Franklin proposed building a sentry box on a tall tower with a 10 metre iron rod connected to an electrical stand. A person holding a grounded wire by insulated handles could draw sparks from the iron rod to the wire when an approaching thunderstorm charged the rod.
While Franklin waited for a tall tower to be built in Philadelphia he hit upon the idea of flying a kite into a storm and drawing sparks from a key attached to the kite string. By the time he successfully carried this out in June 1752 his original experiment had twice been successfully conducted in France, although news of this had not yet reached America.
Franklin was the first to use the terms positive and negative to describe electric charge. He also came up with the concepts of batteries and capacitors and the distinction between insulators and conductors.
Aside from explaining the nature of lightning, Franklin made other contributions to meteorology.He explained the paradox that an easterly storm could affect Philadelphia before it reached Boston, even though Boston lay further east. The answer was that the storm was a large whirling vortex of wind that moved eastwards across the land.
He correctly deduced from summertime hail that there must be a high layer in the atmosphere where temperatures were always as cold as winter. He astutely blamed volcanic eruptions in Iceland for “dry fog” experienced throughout the northern hemisphere in 1784 that brought an extremely cold winter.
Franklin had time to indulge in scientific speculations, as well as enter politics, because he had been so successful as a printer he was able to retire at forty-two. Among his popular productions was Poor Richard’s Almanack which contained information on tides, moon cycles, weather, sundry advice and pithy sayings such as “A countryman between two lawyers is like a fish between two cats.”
Borrowing a trick from Jonathon Swift, Franklin predicted the death of a rival. When the due date arrived, he pronounced the man dead. When his rival claimed to be still alive, Franklin dismissed the protests as a cruel hoax perpetrated by others trying to make money from the dead man’s name.
Franklin’s weather forecasts a year ahead were also tongue in cheek – “Ignorant men wonder how we astrologers fortell the weather so exactly…Alas! ‘tis easy as pissing abed.

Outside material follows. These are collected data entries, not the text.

Simulation summary

When V₂Pt (Fmmm, no. 69) is calculated with r2SCAN+rVV10, the density of states within about 0.2 eV of the Fermi level is 1.108 states/eV per atom and the mean Fermi velocity is 3.035 10⁵ m/s.
When HfTaGa (P4/nmm, no. 129) is calculated with r2SCAN, the density of states within about 0.2 eV of the Fermi level is 0.692 states/eV per atom, the Drude plasma energy (mean over directions) is 4.786 eV, the Drude plasma energy (in the basal plane) is 5.391 eV, the Drude plasma energy (along c) is 3.253 eV, the resistivity times mean free path, ρλ (mean over directions) is 10.98 10⁻¹⁶ Ω m² and the resistivity times mean free path, ρλ (in the basal plane) is 8.801 10⁻¹⁶ Ω m².
We ran WC on HfCuGe (P6₃mc, no. 186) (in the HfCuSn lattice) and found that its density of states within about 0.2 eV of the Fermi level is 0.381 states/eV per atom.
We ran PBEsol on AlSb (P6₃/mmc, no. 194) and found that its density of states within about 0.2 eV of the Fermi level is 0.377 states/eV per atom and its mean Fermi velocity is 7.823 10⁵ m/s.
When YZrSnC (P-6m2) (on the lattice of ScZrSnC) is calculated with r2SCAN+SOC, the density of states within about 0.2 eV of the Fermi level is 0.274 states/eV per atom.
We ran rVV10 on GeTe₂ (I4/mmm, no. 139) (in the SnTe₂ lattice) and found that its density of states within about 0.2 eV of the Fermi level is 0.516 states/eV per atom.
When Mg₂NiN₂ (C2/m, no. 12) is calculated with vdW-DF-cx, the density of states within about 0.2 eV of the Fermi level is 0.215 states/eV per atom.
We ran HSE06 on Mo (Im-3m, no. 229) (+1.6% isotropic strain within the (111) plane) and found that its density of states within about 0.2 eV of the Fermi level is 0.449 states/eV per atom and its mean Fermi velocity is 9.499 10⁵ m/s.
We ran TM on Ti₂Ta₅Hf (I4/mmm, no. 139) and found that its density of states within about 0.2 eV of the Fermi level is 1.734 states/eV per atom.
When IrPdCuAl (F-43m) (-0.5% uniaxial strain along [110]) is calculated with GAM, the density of states within about 0.2 eV of the Fermi level is 0.380 states/eV per atom, the mean Fermi velocity is 5.323 10⁵ m/s, the energy relative to the unstrained cell is 0.300 meV/atom and the uniaxial stress, positive in tension is -1.178 GPa.
When SrAuLiSi₂ (I-4m2, no. 119) is calculated with PBEsol, the density of states within about 0.2 eV of the Fermi level is 0.333 states/eV per atom, the shear modulus (Hill average) is 49.59 GPa, the Young's modulus (Hill average) is 121.5 GPa, the elastic constant C11 is 131.8 GPa, the elastic constant C12 is 27.38 GPa and the elastic constant C13 is 52.73 GPa.
We ran HSE06 on MoRuSi (I4mm, no. 107) and found that its density of states within about 0.2 eV of the Fermi level is 0.431 states/eV per atom and its mean Fermi velocity is 4.506 10⁵ m/s.
We ran r2SCAN on Zr4SiC2Sb (P-6m2) and found that its density of states within about 0.2 eV of the Fermi level is 0.451 states/eV per atom.
We ran mBEEF on SrPdCu₂ (R-3m, no. 166) (in the SrAgCu₂ lattice) (remark: doubtful) and found that its density of states within about 0.2 eV of the Fermi level is 0.372 states/eV per atom.
We ran PBEsol on NbNi₄Ga (C2/m, no. 12) (+2% isotropic strain within the (010) plane) and found that its density of states within about 0.2 eV of the Fermi level is 0.745 states/eV per atom, its energy relative to the unstrained cell is 4.736 meV/atom and its mean in-plane stress, positive in tension is 2.738 GPa.
We ran optB88-vdW on rock-salt GaTe (Fm-3m, no. 225) (-3% [111] uniaxial strain) and found that its density of states within about 0.2 eV of the Fermi level is 0.440 states/eV per atom, its mean Fermi velocity is 10.36 10⁵ m/s, its energy relative to the unstrained cell is 3.859 meV/atom and its uniaxial stress, positive in tension is -1.577 GPa.
When CaZrCo₂ (P4/mmm, no. 123) is calculated with HSE06 (remark: doubtful), the density of states within about 0.2 eV of the Fermi level is 0.625 states/eV per atom.
We ran r2SCAN+D3(BJ) on A15 Mo₃Sn (Pm-3n, no. 223) (-3% isotropic strain within the (001) plane) and found that its density of states within about 0.2 eV of the Fermi level is 0.543 states/eV per atom, its energy relative to the unstrained cell is 49.20 meV/atom and its mean in-plane stress, positive in tension is -17.00 GPa.
When Ca2Sn3Al (Cm) is calculated with r2SCAN, the density of states within about 0.2 eV of the Fermi level is 0.457 states/eV per atom.
We ran LDA on BaSi2 (P6/mmm) (+0.5% uniaxial strain along [11-20]) and found that its density of states within about 0.2 eV of the Fermi level is 0.558 states/eV per atom, its mean Fermi velocity is 5.512 10⁵ m/s, its energy relative to the unstrained cell is -0.011 meV/atom and its uniaxial stress, positive in tension is 0.022 GPa.
When ordered Ti₀.₂₅Hf₀.₂₅Zr₀.₅ (Cmmm, no. 65) is calculated with WC, the density of states within about 0.2 eV of the Fermi level is 1.547 states/eV per atom and the mean Fermi velocity is 4.033 10⁵ m/s.
We ran LDA on fluorite-type CoSi2 (Fm-3m) (+6.75% shear strain between [110] and [001]) and found that its density of states within about 0.2 eV of the Fermi level is 0.346 states/eV per atom, its mean Fermi velocity is 7.231 10⁵ m/s, its energy relative to the unstrained cell is 17.48 meV/atom and its shear stress is 6.540 GPa.
We ran WC on AuZn (P-6m2, no. 187) (in the AuAl lattice) and found that its density of states within about 0.2 eV of the Fermi level is 0.394 states/eV per atom.
We ran optPBE-vdW on CdMgPt2Al (I-4m2) and found that its density of states within about 0.2 eV of the Fermi level is 0.240 states/eV per atom.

For instance: the stargazer peeps at the heavens through a long glass; he sees perhaps Taurus, or the great bull, in a mighty chase, stamping on the floor of his house, swinging his tail about …Distance being considered, and time allowed for all this to come down, there you have wind and thunder.”
Franklin’s scientific work made him the most famous American in Britain and Europe. He was the first person outside Britain to receive the Royal Society’s Coply medal. Hailed by the German philosopher Immanuel Kant as the “modern Prometheus”, Franklin was elected a foreign associate of the French Acadamy of Sciences and received honory degrees from numerous universities.
In politics he played a vital role in the decades before the American Revolution. Once war broke out, he helped write the Declaration of Independence then was given the crucial task of handling the French alliance. Hailed as the “electrical ambassador” in France, the French statesman Turgot said of Franklin “He snatched lightning from heaven and the sceptre from tyrants.” One portrait showed Franklin enthroned in the sky surrounded by winged deities with a lightning bolt behind him. Louis XVI, although helping the American cause, had a Sevres chamber pot made with Franklin’s portrait inside as a gift for one of Franklin’s admirers.
By the time Britain was defeated and a treaty negotiated, Franklin was eighty. Sailing home, he found time to measure the depth of the Gulf Stream using a corked bottle on a thirty-five fathom line. The pressure at depth forced the cork into the bottle followed by deep water. Pulled back to the surface, the water temperature was 12 F colder than the surface, proving that the Gulf Stream was a relatively shallow layer of warm water.
Back on land, Franklin returned to politics and helped revise the Constitution, before dying aged 83, one of the most remarkable statesmen-scientists the world has seen.